It quickly became time consuming and, yeah, laborious.

Thank goodness my trusty sister came along for the entire planting excursion and kept me laughing. She had me in stitches while we attempted to wheel the tons of muddy soil and weed-eaten catnip up the hill and dump it in the back corner of our property. And she laughed with me when every single neighbor in our hood came by to say hello while we were working in the front yard. There was a solid hour and a half that we just stood in the sun, shielding our faces, making small talk with my new community. What a trooper, my dear sister. That gal is not only a true friend, but a seriously hard worker.

Oh yeah. And we did crap like this.

Early in the day shenanigans.

All in all, it took two days to get the garden planted. Once the catnip was fully removed and the soil was tilled and added and given some magical growing elixir, we got our plant on.

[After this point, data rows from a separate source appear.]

PET-OMat-S (machine-learned potential) gives Sc3In2AlN6 (space group C2/m) ((001) biaxial strain, ε = +1.5%) an energy relative to the unstrained cell of 6.238 meV/atom and a mean in-plane stress, positive in tension of 5.645 GPa.

MACE-MPA-0 (machine-learned potential) gives CdAlGaS4 (space group I-4) ((110) plane strained biaxially by -3%, remaining dimensions unchanged) an energy relative to the unstrained cell of 13.82 meV/atom and a mean in-plane stress, positive in tension of -3.361 GPa.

Simulation summary

## gas-phase formation of Zn(OOH)Cl and HCl from ZnCl2 and H2O2 by protonolysis
collision-limit rate theory on CCSD(T)//ωB97X-D3(BJ) results
remark: the same calculation in ωB97M-V missed its lab check on rates; no saddle was found, and the real rate may be far lower
log10 of an upper bound on the rate constant in cm³ molecule⁻¹ s⁻¹ (100 °C, high-pressure limit): -20.8
log10 of an upper bound on the rate constant in cm³ molecule⁻¹ s⁻¹ (200 °C, high-pressure limit): -18.2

We planted cauliflower, carrots, romaine lettuce, galactic lettuce, radishes, strawberries and two types of kale. I am so excited to watch my baby plants grow! I will keep you updated on how things begin to progress. I have no idea what I'm doing, so if you're an idiotic gardener, then we can be friends. If you're a master gardener, wanna come over and tell me what I did wrong?

Have any of you ever planted a garden? What do you wish you had known going into it? Any how-to's or tips that you wouldn't mind sharing with the class?

Have the happiest of weekend to you, friends!